◆ What is required
In the entries below, find each line with the word "trigonal" and pull it out.

◆ Raw data
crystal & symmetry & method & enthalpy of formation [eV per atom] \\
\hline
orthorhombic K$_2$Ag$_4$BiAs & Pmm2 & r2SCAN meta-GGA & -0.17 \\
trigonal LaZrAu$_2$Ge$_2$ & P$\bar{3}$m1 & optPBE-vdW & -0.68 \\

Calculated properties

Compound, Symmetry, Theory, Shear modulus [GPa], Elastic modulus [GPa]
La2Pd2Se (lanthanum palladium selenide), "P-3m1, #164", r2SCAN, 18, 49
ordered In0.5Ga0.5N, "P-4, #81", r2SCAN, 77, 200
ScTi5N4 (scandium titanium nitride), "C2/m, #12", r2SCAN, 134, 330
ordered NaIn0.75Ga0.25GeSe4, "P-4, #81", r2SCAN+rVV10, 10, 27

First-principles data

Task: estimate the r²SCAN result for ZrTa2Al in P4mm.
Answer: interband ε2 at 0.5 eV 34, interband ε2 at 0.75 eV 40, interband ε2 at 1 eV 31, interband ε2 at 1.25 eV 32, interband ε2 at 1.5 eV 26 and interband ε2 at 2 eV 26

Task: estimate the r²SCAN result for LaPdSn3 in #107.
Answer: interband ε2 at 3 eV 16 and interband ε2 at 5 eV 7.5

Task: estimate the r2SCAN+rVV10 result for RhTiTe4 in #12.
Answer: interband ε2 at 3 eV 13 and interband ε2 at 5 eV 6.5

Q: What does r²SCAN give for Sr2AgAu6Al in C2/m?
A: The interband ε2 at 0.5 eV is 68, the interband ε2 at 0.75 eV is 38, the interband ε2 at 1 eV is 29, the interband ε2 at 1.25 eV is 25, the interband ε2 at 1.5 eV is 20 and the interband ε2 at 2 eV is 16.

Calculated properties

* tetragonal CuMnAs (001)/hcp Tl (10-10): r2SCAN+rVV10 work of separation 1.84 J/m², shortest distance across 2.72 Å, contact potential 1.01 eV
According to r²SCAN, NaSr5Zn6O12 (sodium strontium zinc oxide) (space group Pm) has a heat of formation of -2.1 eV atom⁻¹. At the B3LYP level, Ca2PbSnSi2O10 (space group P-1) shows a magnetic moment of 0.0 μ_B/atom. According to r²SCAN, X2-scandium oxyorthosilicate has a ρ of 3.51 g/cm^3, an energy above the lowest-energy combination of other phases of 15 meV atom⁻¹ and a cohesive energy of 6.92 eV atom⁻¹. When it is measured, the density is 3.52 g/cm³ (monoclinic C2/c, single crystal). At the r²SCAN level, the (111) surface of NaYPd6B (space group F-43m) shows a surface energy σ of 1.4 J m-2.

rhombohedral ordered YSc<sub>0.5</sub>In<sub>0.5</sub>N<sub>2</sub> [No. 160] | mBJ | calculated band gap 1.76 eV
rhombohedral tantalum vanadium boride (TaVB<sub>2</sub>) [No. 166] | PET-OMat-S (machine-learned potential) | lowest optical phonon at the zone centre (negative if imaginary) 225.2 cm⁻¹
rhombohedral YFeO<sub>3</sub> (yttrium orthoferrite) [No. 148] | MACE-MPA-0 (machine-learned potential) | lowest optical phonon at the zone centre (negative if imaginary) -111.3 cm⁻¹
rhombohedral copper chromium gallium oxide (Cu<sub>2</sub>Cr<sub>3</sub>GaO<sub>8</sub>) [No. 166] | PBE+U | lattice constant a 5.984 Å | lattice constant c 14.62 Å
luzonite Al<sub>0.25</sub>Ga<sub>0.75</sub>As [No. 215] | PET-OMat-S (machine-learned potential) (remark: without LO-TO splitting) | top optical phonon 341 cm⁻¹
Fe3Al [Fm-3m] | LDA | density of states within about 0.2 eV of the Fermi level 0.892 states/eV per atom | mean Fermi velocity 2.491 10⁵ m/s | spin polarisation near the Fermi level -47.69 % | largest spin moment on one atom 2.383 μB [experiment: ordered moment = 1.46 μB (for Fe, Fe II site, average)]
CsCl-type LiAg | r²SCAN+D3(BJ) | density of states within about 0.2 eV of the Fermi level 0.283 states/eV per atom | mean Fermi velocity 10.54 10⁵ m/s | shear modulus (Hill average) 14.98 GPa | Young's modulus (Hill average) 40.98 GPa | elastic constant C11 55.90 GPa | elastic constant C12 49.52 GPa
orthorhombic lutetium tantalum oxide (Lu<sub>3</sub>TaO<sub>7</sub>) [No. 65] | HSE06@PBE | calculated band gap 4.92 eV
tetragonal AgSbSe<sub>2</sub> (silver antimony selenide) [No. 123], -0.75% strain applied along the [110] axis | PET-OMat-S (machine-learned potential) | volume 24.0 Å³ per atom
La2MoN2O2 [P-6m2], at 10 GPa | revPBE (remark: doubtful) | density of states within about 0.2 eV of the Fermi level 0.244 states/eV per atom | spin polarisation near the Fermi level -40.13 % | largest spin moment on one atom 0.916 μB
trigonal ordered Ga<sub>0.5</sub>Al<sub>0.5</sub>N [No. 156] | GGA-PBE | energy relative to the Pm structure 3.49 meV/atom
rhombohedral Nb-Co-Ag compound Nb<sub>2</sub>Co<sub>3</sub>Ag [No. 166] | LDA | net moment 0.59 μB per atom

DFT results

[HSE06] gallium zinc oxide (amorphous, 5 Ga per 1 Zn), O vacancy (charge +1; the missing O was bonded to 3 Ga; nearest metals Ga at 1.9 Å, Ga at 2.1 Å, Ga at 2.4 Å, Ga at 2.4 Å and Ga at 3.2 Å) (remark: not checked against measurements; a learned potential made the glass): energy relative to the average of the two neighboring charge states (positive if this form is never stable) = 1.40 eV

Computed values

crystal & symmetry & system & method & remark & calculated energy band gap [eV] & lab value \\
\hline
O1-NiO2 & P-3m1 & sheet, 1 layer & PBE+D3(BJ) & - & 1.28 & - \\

◆ Answer for the task
trigonal LaZrAu$_2$Ge$_2$ & P$\bar{3}$m1 & optPBE-vdW & -0.68 \\
trigonal ordered Ga<sub>0.5</sub>Al<sub>0.5</sub>N [No. 156] | GGA-PBE | energy relative to the Pm structure 3.49 meV/atom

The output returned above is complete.